This blog post will be split into several sections. Think of them as pages of the same book, different chapters of the same experience. Oh and, by the way, I already wrote and subsequently lost this blog post :D [long, sad story about MacOS and bad habits – I hadn’t lost something like that since the 90s, during blackouts], so here most of the problem will be to recall what I wrote a few days ago and, while I’m at it, to better rephrase what I didn’t like very much.

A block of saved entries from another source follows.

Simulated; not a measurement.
{"formula": "BaSrZnAs2", "space_group": "Cmc2_1", "property": "relaxed structure and formation energy", "method": {"name": "r²SCAN+rVV10", "program": "dft", "known_error": "On compounds with a large volume per atom in our tests, it missed measured formation enthalpies by 0.06 eV per atom and volumes by 1.7% on average. Its competing phases and elements may have used any of our builds. Put on one zero, their energies agreed within 0.13 meV per atom in nine of ten, but about one magnetic run in fifty ended in another state."}, "notes": ["A learned potential took the relaxation's first steps, and DFT finished it. No distortion of lower symmetry was looked for, except any that an order of spins or orbitals brings, so the crystal may be unstable against one.", "The hull is built from a list of measured and predicted phases of these elements, in the same method. Most of those were relaxed by a learned potential and then loosely by DFT, which in a few left the potential's cell as it was.", "A label such as As1 counts that element's sites, in the structure's order.", "Our list of phases has no other structure of this formula, so none was compared."], "caution": "Some of these results are doubtful; see the notes after them.", "values": {"formation_energy_eV_per_atom": -1.169, "energy_above_hull_meV_per_atom": 0, "cohesive_energy_eV_per_atom": 3.56, "band_gap_eV": 0.82, "gap_is_direct": true, "least_direct_gap_eV": 0.82, "density_g_per_cm3": 5.15, "volume_Å3_per_atom": 28.38, "magnetic_order": "none", "dimensions_of_bonding": 3, "is_polar": true, "nearest_neighbours_Å": {"Zn–As": 2.58, "Sr–As": 3.02, "Ba–As": 3.21}, "neighbours": {"Ba": "5 As (1 at 3.21, 2 at 3.26 and 2 at 3.35 Å) [distorted BaAs₅ square pyramid]", "Sr": "5 As (1 at 3.02, 2 at 3.09 and 2 at 3.15 Å) and 2 Zn at 3.20 Å [1 more As at 3.65 Å]", "Zn": "4 As (2 at 2.58 and 2 at 2.74 Å) and 2 Sr at 3.20 Å [ZnAs₄ tetrahedron, angles 102 to 117°]", "As1": "2 Zn at 2.58 Å (117° apart), 1 Sr at 3.02 Å and 3 Ba (1 at 3.21 and 2 at 3.26 Å)", "As2": "2 Zn at 2.74 Å (124° apart), 4 Sr (2 at 3.09 and 2 at 3.15 Å) and 2 Ba at 3.35 Å"}, "shortest_distances_of_other_pairs_Å": {"Ba–Zn": 3.72, "Ba–Sr": 3.84, "Sr–Sr": 3.9}, "lowest_mixture_of_other_formulas": [{"formula": "Ba2ZnAs2", "space_group": "Ibam", "share_of_atoms": 0.5, "formation_energy_eV_per_atom": -1.173, "structure_is_from": "the Materials Project"}, {"formula": "Sr2ZnAs2", "space_group": "Ibam", "share_of_atoms": 0.5, "formation_energy_eV_per_atom": -1.158, "structure_is_by_analogy": true}], "energy_above_that_mixture_meV_per_atom": -3}, "structure": {"cell": {"a": 4.407, "b": 17.105, "c": 7.53}, "sites": [["Ba", "4a", 0, 0.2059, 0], ["Sr", "4a", 0, 0.0292, 0.3151], ["Zn", "4a", 0, 0.4111, 0.1651], ["As", "4a", 0, 0.1594, 0.5867], ["As", "4a", 0, 0.4416, 0.5227]], "relaxed_in": "r²SCAN+rVV10", "before_relaxation": {"source": "a guess, made by putting other elements into another crystal's structure, and relaxing or resizing it with learned potentials", "space_group": "Cmc2_1", "cell": {"a": 4.434, "b": 17.214, "c": 7.551}, "sites": [["Ba", "4a", 0, 0.206, 0], ["Sr", "4a", 0, 0.0291, 0.3124], ["Zn", "4a", 0, 0.4113, 0.1625], ["As", "4a", 0, 0.1595, 0.5844], ["As", "4a", 0, 0.4419, 0.5177]]}}, "notes_on_the_results": {"notes": ["Through its 5 As, Ba shares edges with 2 Ba, 2 Sr and 3 Zn, and corners with 4 Ba (Ba–As–Ba 91°), 7 Sr and 4 Zn. Through its 5 As, Sr shares edges with 2 Ba, 4 Sr and 4 Zn, and corners with 7 Ba, 4 Sr (Sr–As–Sr 141°) and 2 Zn. Through its 4 As, Zn shares edges with 3 Ba and 4 Sr, and corners with 4 Ba, 2 Sr and 4 Zn (Zn–As–Zn 117 to 124°).", "The formation energy is relative to bcc Ba, fcc Sr (ferromagnetic in r²SCAN+rVV10, unlike the real metal; the moments lower that metal by about 8 meV per Sr atom), hcp Zn and grey As.", "The relaxed crystal is itself among the listed phases, one built by analogy with a form of BaSrCdAs₂.", "No moments survive from a start with parallel spins.", "The band gap is direct, at Γ.", "At its size, the gap in r²SCAN+rVV10 is typically 20 to 40% too narrow, by our tests, and can be under half the real one."]}, "run_times": {"relaxation_and_ground_state": ["The learned potential PET-MAD, first guess at the structure, which DFT may not use (10 atoms): 11 s on 4 vCPUs (AMD EPYC).", "r²SCAN+rVV10 single point, 3 runs (10 atoms): from 20 s (45 k-points, spin-polarised) to 27 s (192 k-points) on 4 vCPUs (AMD EPYC), summing to 71 s.", "r²SCAN+rVV10 relaxation (10 atoms, 60 k-points, 5 steps): 14 s on 16 vCPUs (AMD EPYC).", "r²SCAN+rVV10 single point with band energies (10 atoms, 80 k-points, bands at 83 k-points): 14 s on 16 vCPUs (AMD EPYC).", "r²SCAN+rVV10 single point with band energies (10 atoms, 80 k-points, bands at 4 k-points): 14 s on 4 vCPUs (AMD EPYC).", "Together these used 14 vCPU-minutes."]}}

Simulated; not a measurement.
{"formula": "SrTaO3", "space_group": "Pnma", "property": "relaxed structure and formation energy", "method": {"name": "r²SCAN", "program": "dft", "known_error": "On oxides and halides in our tests, it missed measured formation enthalpies by 0.07 eV per atom and volumes by 1% on average. Its competing phases and elements may have used any of our builds. Put on one zero, their energies agreed within 0.13 meV per atom in nine of ten, but about one magnetic run in fifty ended in another state."}, "notes": ["A learned potential took the relaxation's first steps, and DFT finished it. No distortion of lower symmetry was looked for, except any that an order of spins or orbitals brings, so the crystal may be unstable against one.", "The values with spin–orbit coupling rest on a further run, with no atom moved. All the others leave it out.", "The hull is built from a list of measured and predicted phases of these elements, in the same method. Most of those were relaxed by a learned potential and then loosely by DFT, which in a few left the potential's cell as it was.", "In our tests the cohesive energies of 22 transition metals missed by 0.4 eV per atom on average, and a compound carries its elements' errors in proportion.", "The states at the Fermi level are averaged over about 0.1 eV.", "A label such as O1 counts that element's sites, in the structure's order.", "The formation energy is relative to fcc Sr (ferromagnetic in r²SCAN, unlike the real metal; the moments lower that metal by about 8 meV per Sr atom), bcc Ta and O₂ molecules."], "values": {"formation_energy_eV_per_atom": -3.124, "energy_above_hull_meV_per_atom": 72, "cohesive_energy_eV_per_atom": 6.78, "band_gap_eV": 0.0, "states_at_fermi_level_per_eV_per_atom": 0.24, "unenhanced_sommerfeld_coefficient_mJ_per_K2_per_mol_of_atoms": 0.56, "density_g_per_cm3": 8.06, "volume_Å3_per_atom": 13.05, "magnetic_order": "none", "formation_energy_with_spin_orbit_eV_per_atom": -3.123, "band_gap_with_spin_orbit_eV": 0.0, "states_at_fermi_level_with_spin_orbit_per_eV_per_atom": 0.24, "dimensions_of_bonding": 3, "is_polar": false, "nearest_neighbours_Å": {"Ta–O": 2.02, "Sr–O": 2.69}, "neighbours": {"Sr": "12 O at 2.69 to 3.04 Å [SrO₁₂ cuboctahedron]", "Ta": "6 O at 2.02 Å [TaO₆ octahedron]", "O1": "2 Ta at 2.02 Å (176° apart) and 4 Sr at 2.76 to 2.92 Å", "O2": "2 Ta at 2.02 Å (168° apart) and 4 Sr at 2.69 to 3.04 Å"}, "shortest_distances_of_other_pairs_Å": {"Sr–Ta": 3.46}, "lowest_mixture_of_other_formulas": [{"formula": "Sr5Ta4O15", "space_group": "P-3c1", "share_of_atoms": 0.96, "formation_energy_eV_per_atom": -3.329, "structure_is_from": "the Materials Project"}, {"formula": "Ta", "space_group": "P-42_1m", "share_of_atoms": 0.04, "formation_energy_eV_per_atom": -0.01, "lies_below_the_elements_reference": true, "structure_is_from": "the Materials Project"}], "energy_above_that_mixture_meV_per_atom": 72}, "structure": {"cell": {"a": 5.68, "b": 8.082, "c": 5.686}, "sites": [["Sr", "4c", 0.005, 0.25, 0.4997], ["Ta", "4a", 0, 0, 0], ["O", "4c", 0.4988, 0.25, 0.4864], ["O", "8d", 0.2256, 0.5068, 0.2743]], "relaxed_in": "r²SCAN", "before_relaxation": {"source": "a calculated one from the Open Quantum Materials Database", "space_group": "Pnma", "cell": {"a": 5.703, "b": 8.078, "c": 5.691}, "sites": [["Sr", "4c", 0.013, 0.25, 0.5004], ["Ta", "4a", 0, 0, 0], ["O", "4c", 0.4965, 0.25, 0.4682], ["O", "8d", 0.227, 0.5161, 0.2732]]}}, "notes_on_the_results": {"notes": ["Through its 12 O, Sr shares faces with 6 Sr and 8 Ta, and corners with 12 Sr. Through its 6 O, Ta shares faces with 8 Sr, and corners with 6 Ta (Ta–O–Ta 168 to 176°).", "Another structure of this formula, one from the Materials Project in space group Pm-3m, lies 2 meV per atom above the crystal, which counts as a tie, and has nearly the same volume.", "The relaxed crystal is itself among the listed phases, one built by analogy.", "No lower state came from starting with parallel or opposed spins."]}, "run_times": {"relaxation_and_ground_state": ["The learned potential PET-MAD, first guess at the structure, which DFT may not use (20 atoms): 16 s on 4 vCPUs (AMD EPYC).", "r²SCAN single point, 6 runs (20 atoms): from 11 s (72 k-points, light settings) to 20 s (72 k-points, spin-polarised, light settings) on 4 vCPUs (AMD EPYC), summing to 96 s.", "r²SCAN single point, 5 runs (spin-polarised, light settings): from 6 s (20 atoms, 72 k-points) to 15 s (40 atoms, 36 k-points) on 16 vCPUs (AMD EPYC), summing to 53 s.", "r²SCAN relaxation, 3 runs (20 atoms): from 16 s (150 k-points, 5 steps) to 27 s (350 k-points, 6 steps) on 16 vCPUs (AMD EPYC), summing to 65 s.", "r²SCAN single point with band energies (20 atoms, 200 k-points, bands at 148 k-points): 18 s on 16 vCPUs (AMD EPYC).", "r²SCAN single point with density of states (20 atoms, 90 k-points, 720-point k-mesh for the density of states): 15 s on 16 vCPUs (AMD EPYC).", "r²SCAN+SOC single point with density of states (20 atoms, 90 k-points, 720-point k-mesh for the density of states): 75 s on 16 vCPUs (AMD EPYC).", "Together these used 68 vCPU-minutes."]}}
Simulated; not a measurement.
{"formula": "V3CrCo12", "space_group": "P4/mmm", "property": "electric field gradients and quadrupole couplings", "method": {"name": "r²SCAN", "program": "dft", "known_error": "In our tests on 74 crystals, none a known magnet or with a U, 83 quadrupole couplings lay typically 10% from the measured ones, but small ones can be far off, and in four salts with nearly degenerate d orbitals Fe's Mössbauer splittings were mostly 1.6 to 3 times too large."}, "notes": ["The gradients are for atoms at rest. Vzz is the tensor's principal value of largest size. A coupling is the size of eQVzz/h, for the isotope's tabulated quadrupole moment Q (Stone, IAEA, INDC(NDS)-0833, 2021). A site's number counts its element's sites in the structure's order.", "The gradients are those of the magnetic state, whose order, uneven filling of the orbitals or slight distortion can give a site a gradient or an asymmetry that the structure's symmetry forbids. Where it makes a site's atoms differ, the largest is given. An NQR line leaves out the hyperfine field of that order, which would split it.", "The remaining notes are on the crystal's structure and ground state.", "r²SCAN puts the magnetic metals Cr, Fe and Co too low in energy beside many of their compounds, so one that has been made can seem unstable, most of all where that element is among its competing phases.", "r²SCAN can give a metal moments that are too large, or that the real one lacks, and can choose the wrong order."], "caution": "Some of these results are doubtful; see the notes after them.", "values": {"sites": {"V1": {"Vzz_1e21_V_per_m2": 0.01}, "V2": {"Vzz_1e21_V_per_m2": -0.2, "asymmetry": 0.0, "Vzz_axis": "along c", "isotope": "51V", "quadrupole_coupling_size_MHz": 0.254, "highest_NQR_line_MHz": 0.055}, "Cr": {"Vzz_1e21_V_per_m2": -0.01}, "Co1": {"Vzz_1e21_V_per_m2": -0.73, "asymmetry": 0.0, "isotope": "59Co", "quadrupole_coupling_size_MHz": 7.38, "highest_NQR_line_MHz": 1.58}, "Co2": {"Vzz_1e21_V_per_m2": 1.74, "asymmetry": 0.0, "isotope": "59Co", "quadrupole_coupling_size_MHz": 17.6, "highest_NQR_line_MHz": 3.78}, "Co3": {"Vzz_1e21_V_per_m2": -1.8, "asymmetry": 0.0, "isotope": "59Co", "quadrupole_coupling_size_MHz": 18.2, "highest_NQR_line_MHz": 3.91}, "Co4": {"Vzz_1e21_V_per_m2": -1.38, "asymmetry": 0.07, "isotope": "59Co", "quadrupole_coupling_size_MHz": 14.0, "highest_NQR_line_MHz": 3.01}, "Co5": {"Vzz_1e21_V_per_m2": -0.51, "asymmetry": 0.29, "isotope": "59Co", "quadrupole_coupling_size_MHz": 5.23, "highest_NQR_line_MHz": 1.11}}}, "structure": {"cell": {"a": 3.519, "c": 14.052}, "sites": [["V", "1a", 0, 0, 0], ["V", "2g", 0, 0, 0.2484], ["Cr", "1b", 0, 0, 0.5], ["Co", "1c", 0.5, 0.5, 0], ["Co", "1d", 0.5, 0.5, 0.5], ["Co", "2h", 0.5, 0.5, 0.2498], ["Co", "4i", 0, 0.5, 0.1247], ["Co", "4i", 0, 0.5, 0.3755]], "relaxed_in": "r²SCAN", "starting_structure": "a calculated one from the Alexandria database"}, "ground_state": {"method": "r²SCAN", "program": "dft", "energy_above_hull_meV_per_atom": 79, "magnetic_order": "ferrimagnetic"}, "notes_on_the_results": {"notes": ["At V1, a coarser mesh of k-points changes the gradient by 77%.", "By Löwdin's projections, V1's d orbitals hold 3.95 electrons, and dxy + dx²−y² − (dxz + dyz)/2 − dz² is −0.01, with z along the axis of Vzz; V2's d orbitals hold 3.94 electrons, and dxy + dx²−y² − (dxz + dyz)/2 − dz² is −0.01, with z along the axis of Vzz. These counts move charge from anions to cations, so they compare only between sites with like neighbours, and to about 0.03 electron. A positive imbalance makes Vzz more positive, but uneven p orbitals, which aren't counted, often outweigh it.", "At Cr, Co1, Co2, Co3, Co4 and Co5, a coarser mesh of k-points may change the gradient by up to a quarter, or by 0.04 × 10²¹ V/m² where it is small.", "At V1 the asymmetry comes out as 0.00, with Vzz along c, and 51V's coupling and highest NQR line as 0.0086 and 0.0018 MHz. Only Vzz is given as a value, and it shows only that the gradient is near zero, since in a metal so small a one may be mostly the k-mesh's noise.", "At Cr the asymmetry comes out as 0.00, and 53Cr's coupling and highest NQR line as 0.05 and 0.025 MHz. Only Vzz is given as a value, and it shows only that the gradient is near zero, since in a metal so small a one may be mostly the k-mesh's noise."]}, "run_times": {"this_property": ["r²SCAN single point with electric field gradients, 2 runs (16 atoms, spin-polarised): 61 s (512 k-points) and 75 s (1,014 k-points) on 16 vCPUs (AMD EPYC).", "r²SCAN single point (16 atoms, 1,176 k-points, spin-polarised): 2.3 min on 16 vCPUs (Intel Xeon).", "Together these used 73 vCPU-minutes."]}}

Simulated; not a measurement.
{"material": "LuRh3B2", "structure_type": "space group P6/mmm", "space_group": "P6/mmm (191)", "method": "Plane-wave PAW DFT, on a perfect, fully ordered crystal. r²SCAN, PBEsol and RPBE each relaxed it at 0 K within its space group, and searched its primitive cell for a lower electronic or magnetic state. Each keeps its own lattice. The main method is r²SCAN, whose lattice and moments any further method takes, with no such search. Spin–orbit coupling is left out unless it's named. The linearised Boltzmann equation was solved with harmonic phonons and their couplings from density-functional perturbation theory. It leaves out thermal expansion, anharmonicity, defects, and scattering by other electrons or by spins. A mean resistivity is that of the mean conductivity. A mean free path is the Fermi surface's ρλ over the resistivity, unless it's weighted by the current.", "lab_check": "This method missed its lab check. At room temperature the main method differed from the measured phonon-limited resistivities of 9 compounds by a factor of 1.7 on average. Studies of one compound can differ by 70%. It differed from 16 less certain values, most of which include defects' resistance, by a factor of 1.9 on average (15 too low).", "conventional_cell_by_method": {"r²SCAN": {"a_A": 5.355, "c_A": 3.1071}, "PBEsol": {"a_A": 5.3241, "c_A": 3.0968}, "RPBE": {"a_A": 5.4162, "c_A": 3.1466}}, "primitive_cell_in_r²SCAN": {"vectors_A": [[5.355, 0.0, 0.0], [-2.6775, 4.6376, 0.0], [0.0, 0.0, 3.1071]], "fractional_sites": [["Lu", 0.0, 0.0, 0.0], ["Rh", 0.5, 0.0, 0.5], ["Rh", 0.0, 0.5, 0.5], ["Rh", 0.5, 0.5, 0.5], ["B", 0.3333, 0.6667, 0.0], ["B", 0.6667, 0.3333, 0.0]]}, "doubts": ["Some of these results are doubtful; see the notes after them."], "by_method": {"r²SCAN": {"resistivity_uohm_cm": {"295 K": {"along a": 87.6, "along c": 15.9, "mean": 35.0}, "373 K": {"along a": 114.0, "along c": 20.6, "mean": 45.4}, "673 K": {"along a": 213.0, "along c": 39.1, "mean": 85.8}}, "at_295_K": {"mean_free_path_nm": {"along a": 3.57, "along c": 3.58}, "current_weighted_mean_free_path_nm": {"along a": 4.66, "along c": 4.69}}, "on_the_0_K_Fermi_surface": {"electron_phonon_coupling": 0.883, "transport_coupling": {"along a": 0.765, "along c": 1.1}, "log_mean_phonon_meV": 11.1, "squared_plasma_energy_eV2": {"along a": 7.96, "along c": 58.4}}}, "PBEsol": {"resistivity_uohm_cm": {"295 K": {"along a": 80.0, "along c": 13.3, "mean": 29.9}, "373 K": {"along a": 104.0, "along c": 17.4, "mean": 39.1}, "673 K": {"along a": 195.0, "along c": 33.2, "mean": 74.3}}, "at_295_K": {"mean_free_path_nm": {"along a": 4.03, "along c": 4.21}, "current_weighted_mean_free_path_nm": {"along a": 5.09, "along c": 5.38}}, "on_the_0_K_Fermi_surface": {"electron_phonon_coupling": 0.714, "transport_coupling": {"along a": 0.629, "along c": 0.865}, "log_mean_phonon_meV": 12.3, "squared_plasma_energy_eV2": {"along a": 7.45, "along c": 58.1}}}, "RPBE": {"resistivity_uohm_cm": {"295 K": {"along a": 93.8, "along c": 16.5, "mean": 36.6}, "373 K": {"along a": 121.0, "along c": 21.2, "mean": 47.2}, "673 K": {"along a": 226.0, "along c": 39.6, "mean": 87.9}}, "at_295_K": {"mean_free_path_nm": {"along a": 3.53, "along c": 3.51}, "current_weighted_mean_free_path_nm": {"along a": 4.48, "along c": 4.52}}, "on_the_0_K_Fermi_surface": {"electron_phonon_coupling": 0.825, "transport_coupling": {"along a": 0.697, "along c": 0.997}, "log_mean_phonon_meV": 11.1, "squared_plasma_energy_eV2": {"along a": 6.95, "along c": 54.4}}}, "r²SCAN with spin–orbit coupling": {"resistivity_uohm_cm": {"295 K": {"along a": 90.4, "along c": 15.8, "mean": 35.1}, "373 K": {"along a": 118.0, "along c": 20.6, "mean": 45.8}, "673 K": {"along a": 223.0, "along c": 39.3, "mean": 87.2}}, "at_295_K": {"mean_free_path_nm": {"along a": 3.51, "along c": 3.63}, "current_weighted_mean_free_path_nm": {"along a": 4.62, "along c": 4.7}}, "on_the_0_K_Fermi_surface": {"electron_phonon_coupling": 0.862, "transport_coupling": {"along a": 0.761, "along c": 1.07}, "log_mean_phonon_meV": 11.0, "squared_plasma_energy_eV2": {"along a": 7.83, "along c": 57.6}}}}, "mean_resistivity_at_295_K": {"range_across_methods_as_percent_of_their_mean": 19.0, "over_copper's_in_the_same_functional": {"r²SCAN": 21.1, "PBEsol": 18.5, "RPBE": 19.6, "r²SCAN with spin–orbit coupling": 21.2}}, "convergence_in_r²SCAN_at_295_K": {"meshes": {"electrons": [12, 12, 20], "phonons": [3, 3, 5], "scattering": [12, 12, 20]}, "compared_with": {"electrons": [20, 20, 28], "phonons": [5, 5, 7], "scattering": [18, 18, 28]}, "largest_change_of_the_resistivity_along_an_axis_percent": -0.4}, "notes_on_the_results": {"doubts": ["By 673 K its mean free path is as short as 1.4 nm, or a few atomic spacings, where the Boltzmann equation is unreliable."]}, "run_times": ["r²SCAN relaxation of the crystal, with a search for lower electronic states, in the DFT code (6 atoms): 35 s on 32 vCPUs (AMD EPYC).", "PBEsol relaxation of the crystal, with a search for lower electronic states, in the DFT code (6 atoms): 108 s on 32 vCPUs (Intel Xeon).", "RPBE relaxation of the crystal, with a search for lower electronic states, in the DFT code (6 atoms): 45 s on 32 vCPUs (AMD EPYC 9755).", "r²SCAN phonons and phonon-limited resistivity, in the DFT code, 2 runs (6 atoms): 775 to 904 s each on 32 vCPUs (AMD EPYC, Intel Xeon).", "PBEsol phonons and phonon-limited resistivity, in the DFT code, 2 runs (6 atoms): 1,228 to 1,606 s each on 32 vCPUs (AMD EPYC 9755, Intel Xeon).", "RPBE phonons and phonon-limited resistivity, in the DFT code, 2 runs (6 atoms): 862 to 869 s each on 32 vCPUs (AMD EPYC 9755).", "r²SCAN with spin–orbit coupling phonons and phonon-limited resistivity, in the DFT code, 2 runs: 6,223 to 11,755 s each on 32 vCPUs (AMD EPYC, Intel Xeon).", "r²SCAN with spin–orbit coupling phonons and phonon-limited resistivity, in the DFT code, 2 runs (6 atoms): 367 to 603 s each on one H100.", "r²SCAN phonons and phonon-limited resistivity, in the DFT code (6 atoms): 431 s on one H100."]}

## A few words about the state of HNSW

Before digging into the HNSWs internals and optimizations, I want to say a few things about HNSWs. The original paper introducing HNSWs is a great piece of computer science literature, and HNSWs are amazing data structures, but: I don’t believe they are the last word for searching, in a greedy way, for nearby vectors according to a distance function. The paper gives the feeling it lacks some “pieces”, almost like if the researchers, given six months more, had a lot more to explore and say. For instance, I modified the paper myself, extending it in order to support removal of entries, actual removals, not just tombstone deletions where the element is marked as gone and collected later: deleting items is totally missing from the paper. Similarly, there are, right now, efforts in order to really check if the “H” in the HNSWs is really needed, and if instead a flat data structure with just one layer would perform more or less the same (I hope I’ll cover more about this in the future: my feeling is that the truth is in the middle, and that it makes sense to modify the level selection function to just have levels greater than a given threshold).

All this to say that, if you are into data structures research, I believe that a great area is to imagine evolutions and refinements of HNSWs, without getting trapped within the idea that the evolutions are only in the sense of: let’s do it, but for disk (see Microsoft efforts), or the like. Ok, enough with the premise, let’s go to the actual low level stuff :)

## Scaling memory

Redis is an in-memory system, and both HNSWs and vectors have the unfortunate quality of being very space-hungry. There are three reasons for this: 1. HNSWs have a lot of pointers, like 16, 32 or more pointers (this is a tunable parameter of HNSWs) to neighbor nodes. 2. HNSWs have many levels, being a skiplist-alike data structure. This exacerbates the first problem. 3. HNSW’s satellite data is a vector of floating point numbers, so, in the vanilla case, 4 bytes per component, and normally you can have 300-3000 components, this is the usual range.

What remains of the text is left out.